Mark, good IT people are always worried about what they need to do to future-proof their environment.  That’s just part and parcel of what you do if you’re an IT person.


In the past few years it’s become especially important, given how trends are playing out.


Do you see things that way?


Mark Peters:   Yes, I do, Dave. 
I think it’s about planning.  That may sound too simple.  But we’re all good at thinking about growth in terms of capacity.  We’re good at thinking about the speed of our devices improving. 


But what we have to think about when we’re planning – and this gets to the future-ready aspect that you’re talking about – is about being able to change, being able to change fast, changing on the fly as business changes.


Dave, do you remember when IM came out, instant messaging?


Dave Hitz:    Yes.


Mark Peters:    I know that the Yahoo! IM team planned their maintenance between nine a.m. and five p.m., because, that was when the system wouldn’t be used much!  Now, in many businesses, they actually run on IM.  Things can change very fast.


The second point about this planning is to be future-ready.  It’s not just about the future happening to you as it evolves.  It’s about making it happen in the way that you want it to. 

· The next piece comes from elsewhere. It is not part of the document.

A Si atom (in C6H15O3Si; bonded to 3 O, and to O of the surface) of the adsorbed product of the step O-H* + Si(OEt)4 → O-Si(OEt)3* + EtOH on a-SiO2 with OH coverage of 4.1 nm⁻² (areal coverage of 0.69 per square nanometer) was studied in HSE06 ΔSCF on r2SCAN+rVV10 geometries (remark: its lab check passed, but had no case like this; one small patch, and a learned potential made the glass; the surface is metastable, as it has a lower form; the product may have lower forms), where its core-level Si 2p3/2 binding energy (from the vacuum level of the adsorbate-free surface, calibrated to one measured line) equals 108.11 eV and its core-level Si 2p3/2 binding-energy shift (relative to the substrate's own line) equals -0.80 eV.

In order to ‘do’ future-ready, you need to do ‘past-ready’ too, which means knowing where the heck you are now, understanding everything from utilization to power, to how many dedicated systems you’ve got.  How well are they used?  What are they producing for the business?


These are questions that, because they’re things that you’re already doing, you can answer.  And then you can talk about planning for the future.


Dave Hitz:    One of the things that’s so hard about planning for the future is you don’t know what’s going to happen.  Even though we don’t know exactly what’s going to happen, there are a few statements you can make that are straight-forward.  For instance, there are going to be a lot more virtual servers out there.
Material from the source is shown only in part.